**WHAT YOU HAVE TO DO:** Each line below should be quoted exactly, please.

#### INFORMATION SHOWN ####

Relaxed structures: Nb2W2S5Se3

One point defect at a time was put into Nb2W2S5Se3: S-on-Se antisite (site 2 of 3); Nb-on-W antisite (next to 3 S and 3 Se). The perfect cell has 48 atoms. Its lattice was held, and the atoms relaxed.

A neutral S-on-Se antisite (site 2 of 3) in Nb2W2S5Se3 (P3m1), 48-atom cell, relaxed in PBE+D3(BJ):
{"group": "P3m1", "cell": {"a": 6.538, "c": 24.58}, "sites": [["Nb", "1a", 0, 0, 0.1319], ["Nb", "1c", "2/3", "1/3", 0.8787], ["Nb", "3d", 0.0001, 0.5001, 0.132], ["Nb", "3d", 0.1648, 0.3296, 0.8785], ["S", "1a", 0, 0, 0.3123], ["S", "1a", 0, 0, 0.4371], ["S", "1a", 0, 0, 0.8135], ["S", "1a", 0, 0, 0.9429], ["S", "1c", "2/3", "1/3", 0.1952], ["S", "1c", "2/3", "1/3", 0.5556], ["S", "3d", 0.0006, 0.5003, 0.9415], ["S", "3d", 0.1666, 0.3332, 0.1952], ["S", "3d", 0.1668, 0.3335, 0.5555], ["S", "3d", 0.5, 0, 0.3123], ["S", "3d", 0.5, 0, 0.4371], ["Se", "1c", "2/3", "1/3", 0.0604], ["Se", "1c", "2/3", "1/3", 0.6864], ["Se", "3d", 0.0001, 0.5001, 0.807], ["Se", "3d", 0.1663, 0.3326, 0.6865], ["Se", "3d", 0.1667, 0.3335, 0.0603], ["W", "1a", 0, 0, 0.6171], ["W", "1c", "2/3", "1/3", 0.3748], ["W", "3d", 0.0001, 0.5001, 0.6172], ["W", "3d", 0.1667, 0.3333, 0.3748]]}

A neutral Nb-on-W antisite (next to 3 S and 3 Se) in Nb2W2S5Se3 (P3m1), 48-atom cell, relaxed in PBE+D3(BJ):
{"group": "P3m1", "cell": {"a": 6.538, "c": 24.58}, "sites": [["Nb", "1a", 0, 0, 0.1325], ["Nb", "1a", 0, 0, 0.6157], ["Nb", "1c", "2/3", "1/3", 0.8798], ["Nb", "3d", 0.1666, 0.3332, 0.8797], ["Nb", "3d", 0.5, 0, 0.1325], ["S", "1a", 0, 0, 0.3124], ["S", "1a", 0, 0, 0.4372], ["S", "1a", 0, 0, 0.9428], ["S", "1c", "2/3", "1/3", 0.1957], ["S", "1c", "2/3", "1/3", 0.5551], ["S", "3d", 0.0002, 0.5001, 0.4373], ["S", "3d", 0.0002, 0.5001, 0.9428], ["S", "3d", 0.1667, 0.3334, 0.1957], ["S", "3d", 0.1695, 0.339, 0.554], ["S", "3d", 0.5, 0.0001, 0.3125], ["Se", "1a", 0, 0, 0.8079], ["Se", "1c", "2/3", "1/3", 0.0608], ["Se", "1c", "2/3", "1/3", 0.6848], ["Se", "3d", 0.1667, 0.3333, 0.0608], ["Se", "3d", 0.1685, 0.3369, 0.6859], ["Se", "3d", 0.5001, 0.0002, 0.808], ["W", "1c", "2/3", "1/3", 0.3749], ["W", "3d", 0.0021, 0.501, 0.616], ["W", "3d", 0.1667, 0.3334, 0.3749]]}
Relaxed crystal structures

La4N2Se3 (C2/c), relaxed in r2SCAN:
{"group": "C2/c", "cell": {"a": 13.398, "b": 10.375, "c": 6.624, "beta": 90.15}, "sites": [["La", "8f", 0.1262, 0.1818, 0.0295], ["La", "8f", 0.1647, 0.4225, 0.5758], ["N", "8f", 0.2057, 0.3744, 0.9164], ["Se", "4e", 0, 0.4028, 0.25], ["Se", "8f", 0.1171, 0.1313, 0.5354]]}

La2SnSe4 (I-42d), relaxed in r2SCAN:
{"group": "I-42d", "cell": {"a": 9.115, "c": 9.122}, "sites": [["Sn", "4a", 0, 0, 0], ["La", "8d", 0.3647, 0.25, 0.125], ["Se", "16e", 0.0727, 0.3223, 0.9441]]}

LaCuSeS (P21/c), relaxed in r2SCAN:
{"group": "P2_1/c", "cell": {"a": 6.518, "b": 7.498, "c": 7.167, "beta": 96.47}, "sites": [["La", "4e", 0.3277, 0.0436, 0.2102], ["Cu", "4e", 0.0698, 0.6625, 0.045], ["Se", "4e", 0.104, 0.3899, 0.2762], ["S", "4e", 0.5934, 0.2733, 0.9999]]}

AgLa2CuSe4 (P21), relaxed in r2SCAN:
{"group": "P2_1", "cell": {"a": 6.927, "b": 7.685, "c": 7.509, "beta": 97.94}, "sites": [["La", "2a", 0.308, 0.05, 0.9564], ["La", "2a", 0.6877, 0.9585, 0.5485], ["Cu", "2a", 0.0722, 0.7039, 0.7474], ["Ag", "2a", 0.9368, 0.3579, 0.7191], ["Se", "2a", 0.0926, 0.3787, 0.0614], ["Se", "2a", 0.5691, 0.273, 0.7548], ["Se", "2a", 0.8998, 0.6149, 0.4638], ["Se", "2a", 0.4161, 0.7318, 0.7475]]}

LaCuSeS (P1), relaxed in r2SCAN:
{"group": "P1", "cell": {"a": 6.636, "b": 7.481, "c": 7.118, "alpha": 89.89, "beta": 96.99, "gamma": 89.57}, "sites": [["La", "1a", 0.319, 0.048, 0.205], ["La", "1a", 0.6891, 0.5502, 0.2942], ["La", "1a", 0.6762, 0.9502, 0.7835], ["La", "1a", 0.3188, 0.4555, 0.6926], ["Cu", "1a", 0.0889, 0.6516, 0.0558], ["Cu", "1a", 0.9276, 0.1687, 0.4468], ["Cu", "1a", 0.9508, 0.3371, 0.9631], ["Cu", "1a", 0.0755, 0.8389, 0.5444], ["S", "1a", 0.0912, 0.3813, 0.2752], ["Se", "1a", 0.9061, 0.8874, 0.2186], ["Se", "1a", 0.9056, 0.6107, 0.7229], ["Se", "1a", 0.1017, 0.1102, 0.7708], ["Se", "1a", 0.5953, 0.2755, 0.9954], ["S", "1a", 0.4077, 0.7729, 0.4942], ["S", "1a", 0.4121, 0.7258, -0.0018], ["S", "1a", 0.593, 0.2271, 0.4928]]}

AgLaSe2 (P21/c), relaxed in r2SCAN:
{"group": "P2_1/c", "cell": {"a": 7.123, "b": 7.741, "c": 7.484, "beta": 99.3}, "sites": [["La", "4e", 0.3043, 0.0482, 0.2001], ["Ag", "4e", 0.0926, 0.6571, 0.0515], ["Se", "4e", 0.0967, 0.3888, 0.2949], ["Se", "4e", 0.5637, 0.2675, 0.0049]]}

####

**TASK SOLUTION:**
Relaxed structures: Nb2W2S5Se3

One point defect at a time was put into Nb2W2S5Se3: S-on-Se antisite (site 2 of 3); Nb-on-W antisite (next to 3 S and 3 Se). The perfect cell has 48 atoms. Its lattice was held, and the atoms relaxed.

A neutral S-on-Se antisite (site 2 of 3) in Nb2W2S5Se3 (P3m1), 48-atom cell, relaxed in PBE+D3(BJ):
{"group": "P3m1", "cell": {"a": 6.538, "c": 24.58}, "sites": [["Nb", "1a", 0, 0, 0.1319], ["Nb", "1c", "2/3", "1/3", 0.8787], ["Nb", "3d", 0.0001, 0.5001, 0.132], ["Nb", "3d", 0.1648, 0.3296, 0.8785], ["S", "1a", 0, 0, 0.3123], ["S", "1a", 0, 0, 0.4371], ["S", "1a", 0, 0, 0.8135], ["S", "1a", 0, 0, 0.9429], ["S", "1c", "2/3", "1/3", 0.1952], ["S", "1c", "2/3", "1/3", 0.5556], ["S", "3d", 0.0006, 0.5003, 0.9415], ["S", "3d", 0.1666, 0.3332, 0.1952], ["S", "3d", 0.1668, 0.3335, 0.5555], ["S", "3d", 0.5, 0, 0.3123], ["S", "3d", 0.5, 0, 0.4371], ["Se", "1c", "2/3", "1/3", 0.0604], ["Se", "1c", "2/3", "1/3", 0.6864], ["Se", "3d", 0.0001, 0.5001, 0.807], ["Se", "3d", 0.1663, 0.3326, 0.6865], ["Se", "3d", 0.1667, 0.3335, 0.0603], ["W", "1a", 0, 0, 0.6171], ["W", "1c", "2/3", "1/3", 0.3748], ["W", "3d", 0.0001, 0.5001, 0.6172], ["W", "3d", 0.1667, 0.3333, 0.3748]]}

A neutral Nb-on-W antisite (next to 3 S and 3 Se) in Nb2W2S5Se3 (P3m1), 48-atom cell, relaxed in PBE+D3(BJ):
{"group": "P3m1", "cell": {"a": 6.538, "c": 24.58}, "sites": [["Nb", "1a", 0, 0, 0.1325], ["Nb", "1a", 0, 0, 0.6157], ["Nb", "1c", "2/3", "1/3", 0.8798], ["Nb", "3d", 0.1666, 0.3332, 0.8797], ["Nb", "3d", 0.5, 0, 0.1325], ["S", "1a", 0, 0, 0.3124], ["S", "1a", 0, 0, 0.4372], ["S", "1a", 0, 0, 0.9428], ["S", "1c", "2/3", "1/3", 0.1957], ["S", "1c", "2/3", "1/3", 0.5551], ["S", "3d", 0.0002, 0.5001, 0.4373], ["S", "3d", 0.0002, 0.5001, 0.9428], ["S", "3d", 0.1667, 0.3334, 0.1957], ["S", "3d", 0.1695, 0.339, 0.554], ["S", "3d", 0.5, 0.0001, 0.3125], ["Se", "1a", 0, 0, 0.8079], ["Se", "1c", "2/3", "1/3", 0.0608], ["Se", "1c", "2/3", "1/3", 0.6848], ["Se", "3d", 0.1667, 0.3333, 0.0608], ["Se", "3d", 0.1685, 0.3369, 0.6859], ["Se", "3d", 0.5001, 0.0002, 0.808], ["W", "1c", "2/3", "1/3", 0.3749], ["W", "3d", 0.0021, 0.501, 0.616], ["W", "3d", 0.1667, 0.3334, 0.3749]]}
Relaxed crystal structures

La4N2Se3 (C2/c), relaxed in r2SCAN:
{"group": "C2/c", "cell": {"a": 13.398, "b": 10.375, "c": 6.624, "beta": 90.15}, "sites": [["La", "8f", 0.1262, 0.1818, 0.0295], ["La", "8f", 0.1647, 0.4225, 0.5758], ["N", "8f", 0.2057, 0.3744, 0.9164], ["Se", "4e", 0, 0.4028, 0.25], ["Se", "8f", 0.1171, 0.1313, 0.5354]]}

La2SnSe4 (I-42d), relaxed in r2SCAN:
{"group": "I-42d", "cell": {"a": 9.115, "c": 9.122}, "sites": [["Sn", "4a", 0, 0, 0], ["La", "8d", 0.3647, 0.25, 0.125], ["Se", "16e", 0.0727, 0.3223, 0.9441]]}

LaCuSeS (P21/c), relaxed in r2SCAN:
{"group": "P2_1/c", "cell": {"a": 6.518, "b": 7.498, "c": 7.167, "beta": 96.47}, "sites": [["La", "4e", 0.3277, 0.0436, 0.2102], ["Cu", "4e", 0.0698, 0.6625, 0.045], ["Se", "4e", 0.104, 0.3899, 0.2762], ["S", "4e", 0.5934, 0.2733, 0.9999]]}

AgLa2CuSe4 (P21), relaxed in r2SCAN:
{"group": "P2_1", "cell": {"a": 6.927, "b": 7.685, "c": 7.509, "beta": 97.94}, "sites": [["La", "2a", 0.308, 0.05, 0.9564], ["La", "2a", 0.6877, 0.9585, 0.5485], ["Cu", "2a", 0.0722, 0.7039, 0.7474], ["Ag", "2a", 0.9368, 0.3579, 0.7191], ["Se", "2a", 0.0926, 0.3787, 0.0614], ["Se", "2a", 0.5691, 0.273, 0.7548], ["Se", "2a", 0.8998, 0.6149, 0.4638], ["Se", "2a", 0.4161, 0.7318, 0.7475]]}

LaCuSeS (P1), relaxed in r2SCAN:
{"group": "P1", "cell": {"a": 6.636, "b": 7.481, "c": 7.118, "alpha": 89.89, "beta": 96.99, "gamma": 89.57}, "sites": [["La", "1a", 0.319, 0.048, 0.205], ["La", "1a", 0.6891, 0.5502, 0.2942], ["La", "1a", 0.6762, 0.9502, 0.7835], ["La", "1a", 0.3188, 0.4555, 0.6926], ["Cu", "1a", 0.0889, 0.6516, 0.0558], ["Cu", "1a", 0.9276, 0.1687, 0.4468], ["Cu", "1a", 0.9508, 0.3371, 0.9631], ["Cu", "1a", 0.0755, 0.8389, 0.5444], ["S", "1a", 0.0912, 0.3813, 0.2752], ["Se", "1a", 0.9061, 0.8874, 0.2186], ["Se", "1a", 0.9056, 0.6107, 0.7229], ["Se", "1a", 0.1017, 0.1102, 0.7708], ["Se", "1a", 0.5953, 0.2755, 0.9954], ["S", "1a", 0.4077, 0.7729, 0.4942], ["S", "1a", 0.4121, 0.7258, -0.0018], ["S", "1a", 0.593, 0.2271, 0.4928]]}

AgLaSe2 (P21/c), relaxed in r2SCAN:
{"group": "P2_1/c", "cell": {"a": 7.123, "b": 7.741, "c": 7.484, "beta": 99.3}, "sites": [["La", "4e", 0.3043, 0.0482, 0.2001], ["Ag", "4e", 0.0926, 0.6571, 0.0515], ["Se", "4e", 0.0967, 0.3888, 0.2949], ["Se", "4e", 0.5637, 0.2675, 0.0049]]}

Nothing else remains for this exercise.